Does Mark Sanchez deserve all the criticism?

By Gil Alcaraz IV
Mark Sanchez
The Star-Ledger-US PRESSWIRE

It has been a rough start to the 2012 NFL season for Mark Sanchez.

After a fluky Week 1 win, the New York Jets starting quarterback has spent the last three games proving all of his critics correct. With wayward passing, dumbfounding decision making and a knack for giving away the ball, the Jets community and media talking heads everywhere are calling him one of the worst starting quarterbacks in the NFL.

So the question has arisen: does Sanchez deserve all of this criticism?

The answer is pretty obvious. Despite the Jets’ respectable 2-2 record to start the season, Sanchez’ numbers have been awful to say the least.

Through four games, Sanchez has completed only 49.2 percent of his passes for 813 yards, five touchdowns and four interceptions. He has also fumbled two times, losing one of them. That wonderful stat line has landed him with a 69.6 passer rating, ranking him 28th in the NFL.

Although the numbers are painful, what’s really nauseating is watching Sanchez play on Sundays.

When he sets his feet, gets blocking and has wide open receivers to throw to, Sanchez is a spot-on passer. Any other time, he turns into a second-string high school quarterback who crumbles at the slightest hint of pressure. And considering that his offensive line is subpar at best, the latter is much more frequent than the former.

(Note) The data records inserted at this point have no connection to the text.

Computed values

CsCl-type NpAs in Pm-3m by PET-OMat-S (machine-learned potential) -> bulk modulus 87 GPa [measured: NpAs (Fm-3m): bulk modulus = 70 GPa (high-pressure X-ray diffraction)]
tetragonal Lu4SiSe3 in I4/mmm, No. 139 by PET-OMat-S (machine-learned potential) -> bulk modulus 77 GPa
rhombohedral Al13C2 in R-3m, No. 166 by r2SCAN -> bulk modulus 72 GPa
trigonal Mn2PbCl6 in P-31m, No. 162 by PBEsol -> bulk modulus 39 GPa
AgSc2CSn in P4/mmm by r2SCAN -> bulk modulus 103 GPa
monoclinic Sn4AgAuNi2 in P2/m, No. 10 by PBEsol -> bulk modulus 106 GPa
LiTi2PbO6 in C2/c by MACE-MPA-0 (machine-learned potential) -> bulk modulus 71 GPa
As2SeTe2 in R-3m, on the lattice of Sc2SeTe2 by optB88-vdW -> bulk modulus 33 GPa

Sanchez consistently misses open receivers, throws into traffic, and takes unnecessary sacks by holding onto the ball way too long. He rarely finds the confidence to throw accurately down the field, evidenced by his whopping six completions of 20 yards or more. If it wasn’t for Santonio Holmes, the only receiver that’s capable of making plays despite lousy passing, Sanchez would be out of luck and already out of a job.

In Sanchez’ defense, it’s not like the rest of the offense is doing much to help their quarterback.

The running game, specifically Shonn Greene, has been a non-factor so far this season. The ground attack is averaging only 86.5 yards per game this season, with a weak 3.2 yards per carry. The offensive front has been porous, consistently failing to keep defensive fronts at bay. Still, even when his supporting cast shows up, Sanchez becomes incapable of making plays when opportunities arise.

Now, especially with Tim Tebow as the only other experienced quarterback on the roster, it’s unlikely that Sanchez will be benched unless the Jets make a move. Jets head coach Rex Ryan has even made it clear that he’ll remain the starter despite his early struggles.

“He’s definitely our guy,” Ryan said. “I know this is killing him. He’s going to want to respond.”

Despite Ryan’s vote of confidence, it’s safe to say that all of the criticism is warranted. Sanchez has had four years to prove that he’s a quarterback who can be successful and productive in the NFL. In case you haven’t noticed, he’s still missing the whole “successful” and “productive” parts of the equation. Season after season, he lets the defense carry the team. Well, unless Ryan really is smitten with Sanchez, his time is just about up.

Barring a complete turnaround, Sanchez could get the ax at season’s end. The Jets have suffered enough; it’s time to put a real NFL quarterback behind center.